**Directions for this task**. Look through the records below for the line with "hydride; surface modeled: silica)?" and the line with "A: The 298 K reaction entropy at 1 bar is -143.9", then return those lines and all lines between, exactly.

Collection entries
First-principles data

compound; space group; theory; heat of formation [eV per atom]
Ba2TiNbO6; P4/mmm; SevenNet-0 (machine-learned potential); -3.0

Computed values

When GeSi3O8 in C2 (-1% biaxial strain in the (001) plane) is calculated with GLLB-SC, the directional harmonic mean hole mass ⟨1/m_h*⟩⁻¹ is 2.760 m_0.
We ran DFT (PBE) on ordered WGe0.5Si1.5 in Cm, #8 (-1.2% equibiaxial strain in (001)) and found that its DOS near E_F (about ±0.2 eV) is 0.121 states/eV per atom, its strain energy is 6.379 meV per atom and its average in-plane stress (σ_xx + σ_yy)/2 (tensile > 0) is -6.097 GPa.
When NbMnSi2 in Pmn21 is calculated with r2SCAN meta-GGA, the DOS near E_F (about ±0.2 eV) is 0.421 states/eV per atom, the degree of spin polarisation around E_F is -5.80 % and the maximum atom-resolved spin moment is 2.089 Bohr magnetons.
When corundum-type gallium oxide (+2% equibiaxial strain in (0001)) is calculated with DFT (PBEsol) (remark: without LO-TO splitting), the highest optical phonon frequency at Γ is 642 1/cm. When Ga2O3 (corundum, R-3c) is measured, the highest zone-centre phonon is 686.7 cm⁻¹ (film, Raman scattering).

* * *

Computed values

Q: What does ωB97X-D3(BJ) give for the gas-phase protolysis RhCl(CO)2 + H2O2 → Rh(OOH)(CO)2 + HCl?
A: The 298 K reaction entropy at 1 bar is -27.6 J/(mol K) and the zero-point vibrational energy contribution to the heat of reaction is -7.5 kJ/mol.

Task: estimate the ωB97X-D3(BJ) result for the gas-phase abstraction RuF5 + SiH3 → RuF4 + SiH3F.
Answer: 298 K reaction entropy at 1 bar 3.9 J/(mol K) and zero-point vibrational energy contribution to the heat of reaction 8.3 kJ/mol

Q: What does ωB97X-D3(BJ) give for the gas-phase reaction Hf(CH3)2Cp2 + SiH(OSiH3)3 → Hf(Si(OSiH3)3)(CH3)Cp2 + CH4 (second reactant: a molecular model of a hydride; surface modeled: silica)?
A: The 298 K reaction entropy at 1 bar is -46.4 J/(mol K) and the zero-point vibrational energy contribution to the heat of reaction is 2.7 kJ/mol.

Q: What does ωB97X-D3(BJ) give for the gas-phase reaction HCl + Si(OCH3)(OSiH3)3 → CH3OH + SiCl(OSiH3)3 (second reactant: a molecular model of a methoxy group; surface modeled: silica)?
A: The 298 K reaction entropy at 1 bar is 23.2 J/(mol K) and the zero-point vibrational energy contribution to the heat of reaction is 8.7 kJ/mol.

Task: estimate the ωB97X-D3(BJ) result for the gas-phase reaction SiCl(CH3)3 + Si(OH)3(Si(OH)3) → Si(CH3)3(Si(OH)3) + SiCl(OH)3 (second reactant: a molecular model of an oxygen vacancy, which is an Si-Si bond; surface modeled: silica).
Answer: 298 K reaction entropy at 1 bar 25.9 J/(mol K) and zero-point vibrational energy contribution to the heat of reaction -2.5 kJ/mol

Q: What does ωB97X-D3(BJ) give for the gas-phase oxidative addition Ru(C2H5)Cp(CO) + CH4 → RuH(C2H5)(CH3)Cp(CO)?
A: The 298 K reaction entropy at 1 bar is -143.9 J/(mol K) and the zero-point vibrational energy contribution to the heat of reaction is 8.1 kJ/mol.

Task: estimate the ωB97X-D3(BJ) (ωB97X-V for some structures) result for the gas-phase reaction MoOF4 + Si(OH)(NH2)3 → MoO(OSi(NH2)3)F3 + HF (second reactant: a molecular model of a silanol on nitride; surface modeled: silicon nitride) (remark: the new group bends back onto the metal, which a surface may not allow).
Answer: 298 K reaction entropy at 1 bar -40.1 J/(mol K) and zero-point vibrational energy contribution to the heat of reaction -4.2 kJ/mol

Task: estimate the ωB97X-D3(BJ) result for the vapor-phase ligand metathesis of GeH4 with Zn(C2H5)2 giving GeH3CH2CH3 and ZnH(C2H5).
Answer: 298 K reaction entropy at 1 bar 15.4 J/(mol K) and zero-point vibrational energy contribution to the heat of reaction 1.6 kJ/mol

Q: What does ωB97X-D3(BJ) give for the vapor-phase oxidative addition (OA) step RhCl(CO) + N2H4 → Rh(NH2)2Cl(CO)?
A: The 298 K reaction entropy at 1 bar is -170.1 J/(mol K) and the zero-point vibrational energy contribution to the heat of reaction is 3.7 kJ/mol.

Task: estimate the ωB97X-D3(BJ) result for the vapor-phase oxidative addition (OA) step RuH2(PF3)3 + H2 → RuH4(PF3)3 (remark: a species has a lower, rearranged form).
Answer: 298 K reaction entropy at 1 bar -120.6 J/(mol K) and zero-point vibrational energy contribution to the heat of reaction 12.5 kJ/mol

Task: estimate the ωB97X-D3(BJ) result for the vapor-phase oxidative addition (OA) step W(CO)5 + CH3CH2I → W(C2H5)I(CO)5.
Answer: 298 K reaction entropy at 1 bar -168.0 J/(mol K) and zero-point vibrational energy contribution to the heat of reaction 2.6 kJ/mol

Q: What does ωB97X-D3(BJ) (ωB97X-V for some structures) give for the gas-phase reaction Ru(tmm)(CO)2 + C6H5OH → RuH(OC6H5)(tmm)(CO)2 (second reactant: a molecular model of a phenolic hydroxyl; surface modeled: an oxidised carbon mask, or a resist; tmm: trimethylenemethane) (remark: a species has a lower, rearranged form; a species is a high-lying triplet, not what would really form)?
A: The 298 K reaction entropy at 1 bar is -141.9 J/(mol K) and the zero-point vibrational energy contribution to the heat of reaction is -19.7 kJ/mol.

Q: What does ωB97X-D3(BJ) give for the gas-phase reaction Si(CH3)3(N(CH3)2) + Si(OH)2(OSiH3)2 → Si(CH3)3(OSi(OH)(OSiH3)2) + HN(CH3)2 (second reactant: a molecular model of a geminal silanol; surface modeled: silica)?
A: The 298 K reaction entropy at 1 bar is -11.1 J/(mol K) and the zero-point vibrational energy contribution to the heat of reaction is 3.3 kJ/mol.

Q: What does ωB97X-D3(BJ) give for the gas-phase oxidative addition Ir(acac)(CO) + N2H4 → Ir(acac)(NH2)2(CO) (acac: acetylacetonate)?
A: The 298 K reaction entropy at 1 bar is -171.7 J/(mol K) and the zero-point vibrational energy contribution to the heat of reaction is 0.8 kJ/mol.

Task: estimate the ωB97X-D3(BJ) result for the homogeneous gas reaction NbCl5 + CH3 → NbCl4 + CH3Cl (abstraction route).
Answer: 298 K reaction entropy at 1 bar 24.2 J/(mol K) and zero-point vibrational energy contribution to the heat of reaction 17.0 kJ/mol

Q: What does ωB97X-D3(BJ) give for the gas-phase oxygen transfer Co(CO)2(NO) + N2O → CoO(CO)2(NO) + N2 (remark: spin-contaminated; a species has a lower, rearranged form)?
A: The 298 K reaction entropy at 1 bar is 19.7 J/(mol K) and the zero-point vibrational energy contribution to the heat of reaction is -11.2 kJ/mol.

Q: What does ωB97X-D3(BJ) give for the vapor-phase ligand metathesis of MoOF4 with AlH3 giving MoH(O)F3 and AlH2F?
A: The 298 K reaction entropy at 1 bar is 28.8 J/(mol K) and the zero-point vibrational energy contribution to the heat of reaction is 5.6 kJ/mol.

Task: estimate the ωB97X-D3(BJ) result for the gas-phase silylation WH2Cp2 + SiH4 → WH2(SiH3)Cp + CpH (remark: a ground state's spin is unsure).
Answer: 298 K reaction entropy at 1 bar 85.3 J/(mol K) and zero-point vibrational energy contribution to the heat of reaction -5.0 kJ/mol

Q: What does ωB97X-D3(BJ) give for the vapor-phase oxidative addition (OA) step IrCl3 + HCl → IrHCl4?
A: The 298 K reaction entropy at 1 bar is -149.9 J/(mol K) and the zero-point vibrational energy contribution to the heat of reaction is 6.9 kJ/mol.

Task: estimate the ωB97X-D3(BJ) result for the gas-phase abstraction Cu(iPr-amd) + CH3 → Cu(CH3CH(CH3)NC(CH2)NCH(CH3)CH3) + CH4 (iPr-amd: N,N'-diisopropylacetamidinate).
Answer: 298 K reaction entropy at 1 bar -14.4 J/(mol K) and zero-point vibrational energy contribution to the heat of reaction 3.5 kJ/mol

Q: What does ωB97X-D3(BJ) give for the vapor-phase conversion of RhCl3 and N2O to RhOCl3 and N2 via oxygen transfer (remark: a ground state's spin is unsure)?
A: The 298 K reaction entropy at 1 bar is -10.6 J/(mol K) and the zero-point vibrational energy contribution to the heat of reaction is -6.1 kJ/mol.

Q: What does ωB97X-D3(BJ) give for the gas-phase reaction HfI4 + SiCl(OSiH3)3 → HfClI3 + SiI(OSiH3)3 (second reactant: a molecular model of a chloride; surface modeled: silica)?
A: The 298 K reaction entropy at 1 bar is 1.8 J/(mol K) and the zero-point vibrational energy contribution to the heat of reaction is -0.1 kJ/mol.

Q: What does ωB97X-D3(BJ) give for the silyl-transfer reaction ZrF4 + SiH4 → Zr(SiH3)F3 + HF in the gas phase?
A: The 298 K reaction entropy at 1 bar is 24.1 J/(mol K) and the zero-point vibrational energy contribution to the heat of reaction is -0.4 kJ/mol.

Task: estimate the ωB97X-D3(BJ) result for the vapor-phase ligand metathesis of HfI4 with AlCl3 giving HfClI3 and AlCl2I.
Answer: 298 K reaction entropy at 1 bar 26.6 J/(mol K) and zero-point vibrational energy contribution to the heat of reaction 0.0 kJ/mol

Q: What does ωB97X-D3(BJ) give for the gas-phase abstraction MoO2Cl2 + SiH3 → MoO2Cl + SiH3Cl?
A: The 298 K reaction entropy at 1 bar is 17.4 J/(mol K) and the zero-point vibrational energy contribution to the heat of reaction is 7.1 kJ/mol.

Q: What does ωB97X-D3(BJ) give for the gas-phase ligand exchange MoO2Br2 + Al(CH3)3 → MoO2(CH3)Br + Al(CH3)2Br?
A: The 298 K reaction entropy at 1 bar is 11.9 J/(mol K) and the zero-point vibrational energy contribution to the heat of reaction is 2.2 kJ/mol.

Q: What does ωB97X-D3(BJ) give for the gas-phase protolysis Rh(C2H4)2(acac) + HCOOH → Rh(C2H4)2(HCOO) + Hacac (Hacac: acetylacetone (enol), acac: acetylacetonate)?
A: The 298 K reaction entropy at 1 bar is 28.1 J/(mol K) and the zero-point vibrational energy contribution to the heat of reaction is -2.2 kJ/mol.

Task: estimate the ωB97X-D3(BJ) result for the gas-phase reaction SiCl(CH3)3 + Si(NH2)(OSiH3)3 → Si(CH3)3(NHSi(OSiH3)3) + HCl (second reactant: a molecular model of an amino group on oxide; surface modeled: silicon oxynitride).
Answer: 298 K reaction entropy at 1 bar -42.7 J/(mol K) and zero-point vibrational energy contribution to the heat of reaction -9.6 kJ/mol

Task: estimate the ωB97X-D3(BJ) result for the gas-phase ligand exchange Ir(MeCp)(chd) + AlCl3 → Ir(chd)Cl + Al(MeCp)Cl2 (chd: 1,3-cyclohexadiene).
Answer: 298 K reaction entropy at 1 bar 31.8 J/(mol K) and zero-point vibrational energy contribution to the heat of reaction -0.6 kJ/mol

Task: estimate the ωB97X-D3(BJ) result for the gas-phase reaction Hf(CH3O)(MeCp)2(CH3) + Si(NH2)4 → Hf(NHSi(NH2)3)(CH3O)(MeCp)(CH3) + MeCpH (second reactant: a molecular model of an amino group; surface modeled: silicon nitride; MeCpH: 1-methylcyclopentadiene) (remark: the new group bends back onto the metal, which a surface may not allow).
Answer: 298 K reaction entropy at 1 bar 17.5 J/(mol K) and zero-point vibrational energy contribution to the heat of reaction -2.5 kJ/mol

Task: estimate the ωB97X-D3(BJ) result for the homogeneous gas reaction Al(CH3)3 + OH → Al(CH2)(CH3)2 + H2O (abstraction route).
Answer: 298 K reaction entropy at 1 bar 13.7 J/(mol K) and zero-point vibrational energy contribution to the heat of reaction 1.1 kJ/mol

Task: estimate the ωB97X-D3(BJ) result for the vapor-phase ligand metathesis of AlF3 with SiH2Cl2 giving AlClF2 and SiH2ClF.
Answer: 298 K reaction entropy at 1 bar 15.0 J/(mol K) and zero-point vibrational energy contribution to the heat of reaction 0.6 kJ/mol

==

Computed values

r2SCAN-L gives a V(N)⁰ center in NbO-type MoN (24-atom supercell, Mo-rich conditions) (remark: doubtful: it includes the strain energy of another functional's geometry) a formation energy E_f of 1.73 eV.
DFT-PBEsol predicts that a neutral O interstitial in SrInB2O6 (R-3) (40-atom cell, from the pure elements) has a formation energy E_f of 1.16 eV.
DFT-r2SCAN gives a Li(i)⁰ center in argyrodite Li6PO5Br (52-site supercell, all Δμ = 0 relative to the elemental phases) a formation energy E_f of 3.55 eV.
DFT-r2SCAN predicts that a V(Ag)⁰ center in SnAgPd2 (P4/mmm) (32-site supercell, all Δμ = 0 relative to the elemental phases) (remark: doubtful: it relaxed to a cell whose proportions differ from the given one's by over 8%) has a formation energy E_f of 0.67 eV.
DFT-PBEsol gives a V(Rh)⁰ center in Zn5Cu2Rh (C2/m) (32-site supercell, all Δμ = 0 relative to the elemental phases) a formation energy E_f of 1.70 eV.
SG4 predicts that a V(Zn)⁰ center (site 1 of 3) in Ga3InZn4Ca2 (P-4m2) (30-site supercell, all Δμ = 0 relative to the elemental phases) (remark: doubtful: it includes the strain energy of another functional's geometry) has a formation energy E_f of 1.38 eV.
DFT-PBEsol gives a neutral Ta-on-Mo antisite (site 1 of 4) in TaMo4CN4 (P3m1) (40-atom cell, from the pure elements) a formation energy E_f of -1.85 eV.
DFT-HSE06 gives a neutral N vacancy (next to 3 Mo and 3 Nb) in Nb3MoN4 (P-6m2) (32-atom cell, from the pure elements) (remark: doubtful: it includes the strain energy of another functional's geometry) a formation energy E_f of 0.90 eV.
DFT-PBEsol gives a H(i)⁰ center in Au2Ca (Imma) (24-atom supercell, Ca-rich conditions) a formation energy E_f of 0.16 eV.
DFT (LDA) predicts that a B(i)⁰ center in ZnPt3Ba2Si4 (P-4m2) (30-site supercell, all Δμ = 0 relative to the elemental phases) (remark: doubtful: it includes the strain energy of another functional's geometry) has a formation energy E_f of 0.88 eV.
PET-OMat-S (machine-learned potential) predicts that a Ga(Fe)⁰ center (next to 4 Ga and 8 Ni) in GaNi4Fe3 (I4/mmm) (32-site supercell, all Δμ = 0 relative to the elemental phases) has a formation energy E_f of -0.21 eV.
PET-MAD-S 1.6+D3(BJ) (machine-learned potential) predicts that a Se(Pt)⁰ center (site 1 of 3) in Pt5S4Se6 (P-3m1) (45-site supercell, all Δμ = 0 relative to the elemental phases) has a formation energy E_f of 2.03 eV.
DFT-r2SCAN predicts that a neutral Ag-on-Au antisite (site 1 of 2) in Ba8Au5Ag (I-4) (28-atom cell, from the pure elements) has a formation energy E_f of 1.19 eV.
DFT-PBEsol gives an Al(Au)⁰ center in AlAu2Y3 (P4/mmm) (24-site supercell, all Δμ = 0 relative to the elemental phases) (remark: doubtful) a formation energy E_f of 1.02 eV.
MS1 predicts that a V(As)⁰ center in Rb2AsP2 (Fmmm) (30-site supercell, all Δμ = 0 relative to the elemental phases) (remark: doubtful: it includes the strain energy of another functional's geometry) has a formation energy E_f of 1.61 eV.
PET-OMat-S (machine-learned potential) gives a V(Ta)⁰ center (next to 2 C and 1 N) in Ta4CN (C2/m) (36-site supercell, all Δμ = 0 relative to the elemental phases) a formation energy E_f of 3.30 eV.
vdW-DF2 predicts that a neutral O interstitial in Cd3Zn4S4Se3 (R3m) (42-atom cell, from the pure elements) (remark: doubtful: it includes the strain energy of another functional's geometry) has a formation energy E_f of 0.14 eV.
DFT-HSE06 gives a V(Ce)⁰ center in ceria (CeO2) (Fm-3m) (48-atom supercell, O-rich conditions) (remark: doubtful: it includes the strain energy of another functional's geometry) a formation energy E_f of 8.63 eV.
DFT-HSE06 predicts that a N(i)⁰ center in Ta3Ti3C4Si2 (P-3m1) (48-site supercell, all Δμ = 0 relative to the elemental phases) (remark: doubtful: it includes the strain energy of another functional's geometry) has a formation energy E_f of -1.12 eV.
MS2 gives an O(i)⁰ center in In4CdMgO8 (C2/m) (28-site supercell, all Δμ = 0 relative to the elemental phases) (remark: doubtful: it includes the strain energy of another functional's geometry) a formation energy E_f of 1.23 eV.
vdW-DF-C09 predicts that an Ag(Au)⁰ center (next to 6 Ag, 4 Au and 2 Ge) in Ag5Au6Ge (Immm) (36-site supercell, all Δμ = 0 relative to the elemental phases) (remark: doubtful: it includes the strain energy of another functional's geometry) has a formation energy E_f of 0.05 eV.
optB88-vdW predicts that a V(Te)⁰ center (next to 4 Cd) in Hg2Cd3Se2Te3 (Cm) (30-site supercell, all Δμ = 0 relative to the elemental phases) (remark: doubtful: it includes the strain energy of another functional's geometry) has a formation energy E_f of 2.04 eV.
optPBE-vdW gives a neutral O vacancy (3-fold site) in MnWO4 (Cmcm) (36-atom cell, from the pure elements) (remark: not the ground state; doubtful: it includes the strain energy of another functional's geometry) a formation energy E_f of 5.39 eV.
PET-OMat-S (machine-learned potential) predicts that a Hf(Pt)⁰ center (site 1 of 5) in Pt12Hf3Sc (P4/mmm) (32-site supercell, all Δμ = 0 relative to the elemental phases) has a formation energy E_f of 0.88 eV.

**Answer to this problem**.
Q: What does ωB97X-D3(BJ) give for the gas-phase reaction Hf(CH3)2Cp2 + SiH(OSiH3)3 → Hf(Si(OSiH3)3)(CH3)Cp2 + CH4 (second reactant: a molecular model of a hydride; surface modeled: silica)?
A: The 298 K reaction entropy at 1 bar is -46.4 J/(mol K) and the zero-point vibrational energy contribution to the heat of reaction is 2.7 kJ/mol.

Q: What does ωB97X-D3(BJ) give for the gas-phase reaction HCl + Si(OCH3)(OSiH3)3 → CH3OH + SiCl(OSiH3)3 (second reactant: a molecular model of a methoxy group; surface modeled: silica)?
A: The 298 K reaction entropy at 1 bar is 23.2 J/(mol K) and the zero-point vibrational energy contribution to the heat of reaction is 8.7 kJ/mol.

Task: estimate the ωB97X-D3(BJ) result for the gas-phase reaction SiCl(CH3)3 + Si(OH)3(Si(OH)3) → Si(CH3)3(Si(OH)3) + SiCl(OH)3 (second reactant: a molecular model of an oxygen vacancy, which is an Si-Si bond; surface modeled: silica).
Answer: 298 K reaction entropy at 1 bar 25.9 J/(mol K) and zero-point vibrational energy contribution to the heat of reaction -2.5 kJ/mol

Q: What does ωB97X-D3(BJ) give for the gas-phase oxidative addition Ru(C2H5)Cp(CO) + CH4 → RuH(C2H5)(CH3)Cp(CO)?
A: The 298 K reaction entropy at 1 bar is -143.9 J/(mol K) and the zero-point vibrational energy contribution to the heat of reaction is 8.1 kJ/mol.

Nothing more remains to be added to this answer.